Document excerpt:
Bob and Justin's Mad Movie Blog

My name is Bob. My friend Justin and I are aspiring filmmakers and we have pretty similar tastes in movies. This will include our take on what's going on in film and television today as well as updating you on the status of our own work.

Friday, October 20, 2006

Wolverine vs. Batman!

No no, I'm not talking about a comic book fan boy's dream of a Marvel-DC crossover. I'm talking about the terrific new film from Christopher Nolan starring Hugh Jackman and Christian Bale, "The Prestige." If you've read many of my reviews you know that I often say, "The less you know about the details of this film the better. I want you to be surprised." I don't think that's ever been more true than in regards to "The Prestige."

Task item A: What date is given for the "Wolverine vs. Batman!" post in the movie blog?
Task item B: Using the movie blog above, please explain why the reviewer often tells readers that the less they know about the details of a film, the better.
Task item C: List every person named in the movie blog, leaving out Wolverine and Batman.

Data supplied:
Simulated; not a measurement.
{"material": "P4/mmm CuAu(101) on P6₃/mmc Ti₃Al(10-10)", "family": "joints between two conductors", "design": {"substrate": "Ti3Al", "film": "CuAu", "fit": 1}, "method": "One abrupt interface between two stoichiometric slabs in vacuum, at 0 K, with the film strained to the substrate. Indices are on the axes of each space group's standard setting. Each crystal was relaxed beforehand in r²SCAN+rVV10 in VASP. The learned potential PET-MAD ranked its faces and endings, and with D3 chose the arrangement, and but for magnetic metals and some other magnets set the film's thinning and inner displacements and each slab's far face, which DFT holds as they are. r²SCAN+rVV10 in our DFT code (PAW, 480 eV, dipole correction) relaxed up to 6 Å on each side of the interface, and the same atoms of each slab alone, for up to three pairs of endings. The values are those of the pair with the highest work of separation less the cost of its two cuts, which is the potential's less what the bare slabs gain in DFT.", "check_against_measurements": {"summary": "The works were compared with published values for 30 pairs. The 6 pairs of solid elements, whose values rest on estimated surface energies, were 0.27 J/m² off (root mean square), but the 24 of a metal on a carbide, nitride or boride, mostly measured as liquid drops and then raised by 28% (the median by which the solid metals' calculated surface energies exceed their liquids' measured surface tensions), were 1.3 J/m² too high on average, and their differences hardly beat predicting none (1.15 against 1.26 J/m²). The work functions of 41 faces, nearly all of elements, were 0.31 eV off, and 0.11 eV too low on average. Works between other compounds, and the distance, are unchecked. About a fifth of the library was added after this comparison: most of its magnets, ordered alloys and semimetals, every crystal of over 24 atoms, and those with Pr, Nd or a noble gas.", "properties": {"work of separation": {"bar": "missed, with an error in a change of 1.18 J/m², against a bar of 0.45 and 1.44 for predicting no change", "least_change_taken_as_resolved": "1.45 J/m²"}, "contact potential": {"bar": "missed, with an error in a change of 0.41 eV, against a bar of 0.30 and 0.82 for predicting no change", "least_change_taken_as_resolved": "0.45 eV"}}}, "warnings": ["Nothing tests how far the two crystals would react in time, or whether this interface could be grown. Other faces, endings or oxygen contents can give very different values."], "caution": "Some of these results are doubtful; see the notes after them.", "substrate": {"formula": "Ti3Al", "space_group": "P6_3/mmc", "face": "(10-10)", "cells_in_the_ending": 1, "outer_planes_before_relaxing": "Ti₂, TiAl at 0.8 Å, TiAl at 2.5 Å", "on_the_relaxed_bare_face": "each element's outermost atom lies at a depth of 0.0 Å for Ti and 0.6 Å for Al", "bare_work_function_eV": 3.53}, "film": {"formula": "CuAu", "space_group": "P4/mmm", "face": "(101)", "cells_in_the_ending": 1, "outer_planes_before_relaxing": "CuAu, CuAu at 2.2 Å", "on_the_relaxed_bare_face": "each element's outermost atom lies at a depth of 0.0 Å for Au and 0.1 Å for Cu", "note": "The lattice lengths are the unstrained crystal's, and the bare levels the strained film's.", "bare_work_function_eV": 5.01}, "fit": "2 cells of CuAu(101) on 1 of Ti₃Al(10-10), with [10-1] along [0001], in 26.5 Å² and 48 atoms; the film is strained by +3.0% and −0.9% in the plane and −0.3% along its normal", "values": {"work_of_separation_J_per_m2": 3.78, "shortest_distance_across_A": 2.59, "contact_potential_eV": 1.47}, "standard_errors": {"work_of_separation_J_per_m2": 0.06, "contact_potential_eV": 0.34, "shortest_distance_across_A": 0.05}, "definitions": {"work_of_separation_J_per_m2": "The energy to part the interface into two relaxed slabs, with the film still strained.", "shortest_distance_across_A": "The shortest distance between an atom of the substrate and one of the film.", "contact_potential_eV": "The film's work function less the substrate's, on the bare faces that join.", "standard_errors": "Rough allowances for tied endings, a field in a slab, charge in r²SCAN's bands or a semimetal's gap on the k-mesh. They aren't statistical, and leave out the method's own error."}, "search": ["the learned potential PET-MAD, with D3's dispersion, relaxed 32 placings of 2 pairs of endings, and has a work of separation of 4.07 J/m² for this one", "Ti₃Al ends, before relaxing and in one cell of its face, in Ti₂, TiAl at 0.8 Å, TiAl at 2.5 Å", "CuAu ends, before relaxing and in one cell of its face, in CuAu, CuAu at 2.2 Å", "CuAu's (101) is (111) on the fcc-like axes that are often used for it"], "other_endings": ["in the same DFT with Ti₃Al ending in TiAl, Ti₂ at 0.8 Å, Ti₂ at 2.5 Å, which ranks 0.04 J/m² behind: contact potential +0.80 eV and work of separation 3.65 J/m², with a bare work function of 4.21 eV for Ti₃Al and Cu–Al nearest across (its joined cell's furthest atom, of Au, moved 0.58 Å)", "another pair of endings ties with the first, in this ranking or in the potential's alone, so its values could have come first"], "bonding": "shortest distance across 2.59 Å (Cu–Ti, the film's atom first); contacts within 1.17 times their covalent radii and 0.7 Å of both atoms' shortest: Cu–Ti 15.1 per nm² at 2.59–2.65 Å, Au–Al 7.5 per nm² at 2.76 Å, Au–Ti 22.6 per nm² at 2.79–2.93 Å", "structure": {"cell_A": [[4.624, 0.0, 0.0], [0.0, 5.74, 0.0], [0.0, 0.0, 40.32]], "symbols": "Ti Ti Al Ti Ti Al Ti Ti Ti Ti Al Ti Ti Al Ti Ti Ti Ti Al Ti Ti Al Ti Ti Cu Au Cu Au Cu Au Cu Au Cu Au Cu Au Cu Au Cu Au Cu Au Cu Au Cu Au Cu Au", "substrate_atoms": 24, "positions_from_the_learned_potential_A": [[3.46, 1.37, 7.2], [3.46, 4.38, 7.2], [1.15, 2.87, 7.86], [1.15, 0.0, 7.99], [3.47, 2.87, 9.5], [3.46, 0.0, 9.6], [1.15, 1.41, 10.36], [1.15, 4.33, 10.36], [3.47, 4.34, 12.06], [3.47, 1.41, 12.06], [1.16, 0.0, 12.87], [1.16, 2.87, 12.9], [3.47, 5.74, 14.49], [3.47, 2.87, 14.53], [1.16, 4.28, 15.34], [1.16, 1.46, 15.34], [3.46, 1.46, 17.03], [3.46, 4.26, 17.03], [1.15, 2.86, 17.81], [1.15, 5.74, 17.86], [3.46, 2.86, 19.47], [3.46, 5.73, 19.48], [1.15, 1.44, 20.16], [1.15, 4.29, 20.16], [1.27, 2.86, 33.05], [3.54, 4.3, 33.12], [3.19, 2.87, 30.9], [0.88, 4.3, 30.87], [0.48, 2.86, 28.69], [2.79, 4.3, 28.69], [2.25, 2.86, 26.56], [4.56, 4.3, 26.47], [4.11, 2.86, 24.21], [1.86, 4.3, 24.38], [1.16, 2.87, 22.31], [3.5, 4.31, 21.88], [1.27, 5.73, 33.05], [3.54, 1.43, 33.12], [3.19, 5.74, 30.9], [0.88, 1.43, 30.87], [0.48, 5.74, 28.69], [2.79, 1.43, 28.69], [2.25, 5.73, 26.55], [4.56, 1.43, 26.47], [4.1, 5.74, 24.23], [1.86, 1.43, 24.38], [1.16, 5.73, 22.34], [3.5, 1.43, 21.88]], "relaxed_positions_A": [[3.46, 1.37, 7.2], [3.46, 4.38, 7.2], [1.15, 2.87, 7.86], [1.15, 0.0, 7.99], [3.47, 2.87, 9.5], [3.46, 0.0, 9.6], [1.15, 1.41, 10.36], [1.15, 4.33, 10.36], [3.47, 4.34, 12.06], [3.47, 1.41, 12.06], [1.16, 0.0, 12.87], [1.16, 2.87, 12.9], [3.47, 5.74, 14.49], [3.47, 2.87, 14.53], [1.16, 4.28, 15.34], [1.16, 1.46, 15.34], [3.46, 1.47, 17.04], [3.46, 4.27, 17.04], [1.14, 2.87, 17.82], [1.14, 5.74, 17.89], [3.45, 2.87, 19.43], [3.45, 5.74, 19.53], [1.14, 1.46, 20.19], [1.14, 4.28, 20.19], [1.31, 2.87, 33.1], [3.59, 4.3, 33.17], [3.24, 2.87, 30.96], [0.92, 4.3, 30.92], [0.52, 2.87, 28.75], [2.83, 4.3, 28.75], [2.23, 2.87, 26.63], [4.55, 4.3, 26.48], [4.15, 2.87, 24.2], [1.91, 4.3, 24.45], [1.23, 2.87, 22.37], [3.53, 4.3, 21.88], [1.31, 5.74, 33.1], [3.59, 1.43, 33.17], [3.24, 5.74, 30.96], [0.92, 1.43, 30.92], [0.52, 5.74, 28.75], [2.83, 1.43, 28.75], [2.23, 5.74, 26.63], [4.55, 1.43, 26.48], [4.14, 5.74, 24.22], [1.9, 1.43, 24.45], [1.22, 5.74, 22.4], [3.53, 1.44, 21.88]], "largest_force_eV_per_A": 0.021}, "notes_on_the_results": {"warnings": ["The calculated cell of CuAu differs in shape from its measured one by over 5%, so the fit and the strains may not be the real crystal's."]}, "run_times": ["structure search with the learned potential PET-MAD and D3 (48 atoms): 85 s on 16 vCPUs (AMD EPYC).", "r²SCAN+rVV10 relaxation of a slab in our DFT code, 5 runs (24 to 48 atoms): 48 to 197 s each on 16 vCPUs (Intel Xeon).", "r²SCAN+rVV10 single point of a slab in our DFT code, 5 runs (24 to 48 atoms): 33 to 208 s each on 16 vCPUs (Intel Xeon)."]}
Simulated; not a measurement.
{"material": "rutile TiO₂ with 1 Sc for Ti and 1 Ta for Ti in 8 formula units, in the lowest arrangement found, stress-free", "wanted": "its energy against competing phases", "series": ["rutile TiO₂ with 1 M for Ti and 1 Ta for Ti in 8 formula units, in the lowest arrangement found, stress-free: M changes", "rutile TiO₂ with 1 Sc for Ti in 8 formula units, made neutral, in the lowest arrangement found, stress-free: what makes it neutral changes", "rutile TiO₂ with 1 Sc for Ti and 1 M for Ti in 8 formula units, in the lowest arrangement found, stress-free: M changes", "rutile TiO₂ with n times 1 Sc for Ti and 1 Ta for Ti, in the lowest arrangement found, stress-free: the share changes"], "method": "Plane-wave PAW DFT in VASP 6.6.1 (a patched build, r10), at 0 K and without spin, in a neutral periodic cell, Ti₆ScTaO₁₆. It has a cutoff of 600 eV, mostly the GW potentials, a correction for Pulay stress, and 16 k-points, moved a quarter of a step off Γ. The learned potential PET-MAD relaxed all 4 distinct arrangements of the added and missing atoms. It then searched for distortions from 37 shaken starts, and PBEsol relaxed its lowest 3 minima and went on from the lowest. As the cell repeats, its added Sc and Ta atoms form endless rows of sites under 4.7 Å apart. Each functional relaxed the atoms and the lattice itself, and went on downhill wherever a vibration at Γ was unstable, alone or with a strain, whose stiffness was taken from the learned potential. So only distortions with this cell's period were tried. Each other phase has its own search and relaxations, in a cell and on a k-mesh of its own. The α-PbO₂-type cell had no test of its vibrations in DFT. HSE06's energies are for the r²SCAN+rVV10 structures, as PBEsol's on a fine k-mesh plus the hybrid's change from it on a coarse one.", "definitions": "A formula unit is that of the undoped host, TiO₂, with its share of any added or missing atoms. Energies have no zero-point or thermal part, and no surfaces. A cell's framework is the bonds of the cations on Ti's sites, up to 1.3 times each one's mean length. The cell counts as its phase while it keeps most of the ideal framework's bonds, gains few others, and keeps roughly its shape, so it may be tilted, distorted, or rebuilt around a dopant. Coordinations are Hoppe's effective ones.", "known_errors": ["Against measurements, where the first method is judged by marks that were set beforehand.", "The enthalpy from undoped rutile to anatase, brookite and α-PbO₂-type TiO₂, in r²SCAN+rVV10, PBEsol, the LDA and HSE06: 3 changes are off by 169%, 287%, 240% and 305% of their mean size (mark 50%); the sign is right in 0, 0, 0 and 0 of 3 (mark 100%). That misses.", "Every method here puts undoped anatase, brookite and α-PbO₂-type TiO₂ below rutile, though all three are measured to lie above it.", "In four cases, finer k-meshes moved these energies by up to 1.5 meV per formula unit (6% of that difference), and HSE06's by up to 4 meV (1% of that one).", "A doped cell is one arrangement, and not an average over them. In r²SCAN+rVV10, another shape of cell moved the permittivity of rutile Ti₆Al₂O₁₅ along c from 151 to 67. In PBEsol it moved the energy of quasi-random Ti₂Ga₃Ta₃O₁₆ by 75 meV per formula unit, more than its distance from anatase, and its gap from 1.75 to 2.30 eV. Dissolving Al₂O₃ in rutile costs 1.30 eV in its cell of 16 formula units, 20% less than in those of 8, 12 and 24. So the arrangement, and the cell's shape, can decide the sign of a change, and of a trend with the share."], "the anatase phase's energy over the rutile one's, in meV per formula unit": {"r²SCAN+rVV10": -1.6, "PBEsol": -61.1, "LDA": -34.8, "HSE06": -88.9, "methods_agree_on_the_sign": "yes"}, "the α-PbO₂-type phase's energy over the rutile one's, in meV per formula unit": {"r²SCAN+rVV10": -33.6, "PBEsol": -27.1, "LDA": -36.3, "HSE06": -14.8, "methods_agree_on_the_sign": "yes"}, "changes": {"from": "rutile TiO₂, stress-free", "the anatase phase's energy over the rutile one's, in meV per formula unit": {"r²SCAN+rVV10": 2.7, "PBEsol": 1.7, "LDA": -0.2, "HSE06": 2.4, "methods_agree_on_the_sign": "too close to tell"}, "the α-PbO₂-type phase's energy over the rutile one's, in meV per formula unit": {"r²SCAN+rVV10": -7.0, "PBEsol": -4.7, "LDA": -7.8, "HSE06": -8.6, "methods_agree_on_the_sign": "yes"}}, "each_phase_in_r²SCAN+rVV10": {"rutile": {"space_group": "Cm", "a_b_c_A": [4.633, 4.633, 2.998], "volume_per_formula_unit_A3": 32.17, "mean_bond_A_and_coordination": {"Ti": [1.954, 5.8], "Sc": [2.072, 6.0], "Ta": [1.979, 6.0]}, "framework's_bonds": {"ideal": 48, "lost": 0, "new": 0}, "largest_shift_from_an_ideal_site_A": 0.13, "HSE06_gap_eV": 3.58}, "anatase": {"space_group": "P-42m", "a_b_c_A": [3.811, 3.811, 9.705], "volume_per_formula_unit_A3": 35.24, "mean_bond_A_and_coordination": {"Ti": [1.953, 6.0], "Sc": [2.052, 5.8], "Ta": [1.963, 5.8]}, "framework's_bonds": {"ideal": 48, "lost": 0, "new": 0}, "largest_shift_from_an_ideal_site_A": 0.13, "HSE06_gap_eV": 3.66}, "α-PbO₂-type": {"space_group": "C2", "a_b_c_A": [4.598, 5.542, 4.946], "volume_per_formula_unit_A3": 31.5, "mean_bond_A_and_coordination": {"Ti": [1.938, 5.5], "Ta": [1.98, 5.7], "Sc": [2.084, 5.9]}, "framework's_bonds": {"ideal": 48, "lost": 0, "new": 0}, "largest_shift_from_an_ideal_site_A": 0.17, "HSE06_gap_eV": 4.39}}, "run_times": ["a search with the learned potential PET-MAD, 3 runs (24 atoms): 72 to 164 s each on 16 vCPUs (AMD EPYC).", "PBEsol relaxation in VASP, 14 runs (24 atoms): 75 to 930 s each on 16 vCPUs (AMD EPYC, Intel Xeon).", "PBEsol forces on displaced atoms in VASP, 13 runs (24 atoms): 607 to 1,553 s each on 16 vCPUs (AMD EPYC, Intel Xeon).", "r²SCAN+rVV10 relaxation in VASP, 4 runs (24 atoms): 361 to 1,371 s each on 16 vCPUs (AMD EPYC).", "PBEsol permittivity and Born charges by perturbation theory in VASP, 3 runs (24 atoms): 859 to 1,399 s each on 16 vCPUs (AMD EPYC, Intel Xeon).", "r²SCAN+rVV10 forces on displaced atoms in VASP, 9 runs (24 atoms): 652 to 1,283 s each on 16 vCPUs (AMD EPYC, Intel Xeon).", "r²SCAN+rVV10 relaxation under constant forces in VASP, 7 runs (24 atoms): 901 to 1,677 s each on 16 vCPUs (AMD EPYC, Intel Xeon).", "r²SCAN+rVV10 levels on a fine mesh in VASP (24 atoms): 568 s on 16 vCPUs (AMD EPYC).", "PBEsol relaxation under constant forces in VASP, 2 runs (24 atoms): 560 to 1,014 s each on 16 vCPUs (AMD EPYC).", "PBEsol levels on a fine mesh in VASP, 4 runs (24 atoms): 269 to 363 s each on 16 vCPUs (AMD EPYC, Intel Xeon).", "LDA relaxation in VASP, 3 runs (24 atoms): 87 to 633 s each on 16 vCPUs (AMD EPYC, Intel Xeon).", "LDA forces on displaced atoms in VASP, 5 runs (24 atoms): 102 to 987 s each on 16 vCPUs (AMD EPYC, Intel Xeon).", "LDA permittivity and Born charges by perturbation theory in VASP (24 atoms): 1,072 s on 16 vCPUs (Intel Xeon).", "LDA relaxation under constant forces in VASP, 2 runs (24 atoms): 544 to 974 s each on 16 vCPUs (AMD EPYC).", "LDA levels on a fine mesh in VASP (24 atoms): 237 s on 16 vCPUs (Intel Xeon).", "HSE06 single point in VASP, 3 runs (24 atoms): 775 to 1,145 s each on 32 vCPUs (AMD EPYC, Intel Xeon).", "dielectric-dependent hybrid single point in VASP (24 atoms): 924 s on 32 vCPUs (AMD EPYC).", "a search with the learned potential PET-MAD (24 atoms): 81 s on 32 vCPUs (AMD EPYC)."]}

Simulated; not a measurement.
{"formula": "YPd2Au8", "space_group": "C2/m", "property": "optical response and colour of a metal", "method": {"name": "r²SCAN", "program": "dft", "known_error": "In our tests on 21 metals, its reflectance near 633 nm missed the measured one by 4 percentage points in the median, but by 19 to 28 in copper, TiN and AuAl₂, and in an earlier test by 38 in VN."}, "notes": ["The spectrum is that of independent particles, without local fields or spin–orbit coupling. The free electrons' damping isn't calculated, but taken as 0.1 eV. The transitions between bands are smeared by 0.1 eV, and their lifetimes, which would smooth peaks and dips, are left out.", "A reflectance is a flat surface's at normal incidence, and the colour is that of its mirror reflection in daylight. They and ε are means over polarisations. The film is free-standing and has that mean ε, and the sunlight is AM1.5G. The sphere is far smaller than the wavelength, and a value for a range is a mean over photon energy.", "r²SCAN puts the filled d bands of Au too high, so any transitions from them begin too low, in a true metal by some tenths of an eV.", "The lowest plasmon is taken as the first energy at which ε₁ rises through zero with an ε₂ under 2, or under 5 if that zero is sharp."], "values": {"unscreened_plasma_energy_of_free_electrons_eV": 4.54, "least_unscreened_plasma_energy_over_polarisations_eV": 4.24, "polarisation_of_plasmon_and_onset": "in the direction in which the crystal conducts best", "lowest_plasmon_eV": null, "interband_onset_eV": null, "reflectance_percent": {"450 nm": 49, "550 nm": 55, "633 nm": 60, "650 nm": 60}, "permittivity_at_633_nm": {"ε1": -6.4, "ε2": 18}, "interband_ε2": {"0.5 eV": 91, "0.75 eV": 52, "1 eV": 32, "1.25 eV": 27, "1.5 eV": 23, "2 eV": 17, "3 eV": 11, "5 eV": 6.3}, "plasmonic_quality_−ε1/ε2_at_633_nm": 0.36, "colour_CIELAB": {"L*": 79, "a*": 2, "b*": 6, "C*": 6}, "sunlight_absorbed_by_an_opaque_piece_percent": 38, "daylight_through_a_10_nm_film_percent": 29, "width_of_hyperbolic_range_eV": 0.0, "absorption_of_a_small_sphere_in_water_um2_per_um3": {"400 to 700 nm": 19, "700 to 1350 nm": 5.4}, "mean_interband_ε2_from_800_to_2500_nm": 41}, "structure": {"cell": {"a": 15.092, "b": 4.106, "c": 6.518, "beta": 104.46}, "sites": [["Y", "2a", 0, 0, 0], ["Pd", "4i", 0.2744, 0, 0.3667], ["Au", "4i", 0.0973, 0, 0.4559], ["Au", "4i", 0.1845, 0, 0.9137], ["Au", "4i", 0.3586, 0, 0.8076], ["Au", "4i", 0.45, 0, 0.2805]], "relaxed_in": "r²SCAN", "starting_structure": "a calculated one from the Alexandria database"}, "ground_state": {"method": "r²SCAN", "program": "dft", "energy_above_hull_meV_per_atom": 29, "magnetic_order": "none"}, "notes_on_the_results": {"notes": ["The free electrons' plasma energy is 4.54 eV (4.7 along b, 4.6 at 10° from c and 4.2 at 25° from a). The plasmon is given for light polarised in the direction in which the crystal conducts best. That polarisation's ε₁ first rises through zero at 8.39 eV, but with an ε₂ of 3.2 that is too damped to count as a plasmon. With such a loss a zero counts only if its width is under a fifth of its energy, and this one's width is more than that energy. That polarisation has no plasmon up to 24 eV.", "For light polarised in the direction in which the crystal conducts best, the ε₂ of the transitions between bands is already over 1 at 0.3 eV, the lowest energy that is looked at, so no onset is given.", "At 633 nm, depending on the polarisation, the reflectance runs from 56 to 65%, a contrast of 9 points.", "The absorption of a small sphere of it in water has no strong, clear peak between 0.5 and 5 eV, but rises to 72 μm² per μm³ by 5 eV. The sphere's plasmon needs ε₁ near −3.5 and a small ε₂.", "From 3.34 eV to 3.42 eV, ε₁ is negative for one polarisation and positive for another. But to count as hyperbolic it has to be larger in size than ε₂ in both, and no such range is 0.05 eV wide. Within that stretch it comes nearest at 3.40 eV, where ε is −1.9 + 10i at 44° from a and 0.06 + 12i at 30° from c."]}, "run_times": {"this_property": ["r²SCAN single point with independent-particle optics (11 atoms, 336 k-points, 174 bands, k·p interpolation between the k-points): 56 s on 16 vCPUs (AMD EPYC)."]}}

Answer A: Friday, October 20, 2006

Answer B: The reviewer wants readers to be surprised by the film.

Answer C: Bob, Justin, Christopher Nolan, Hugh Jackman, Christian Bale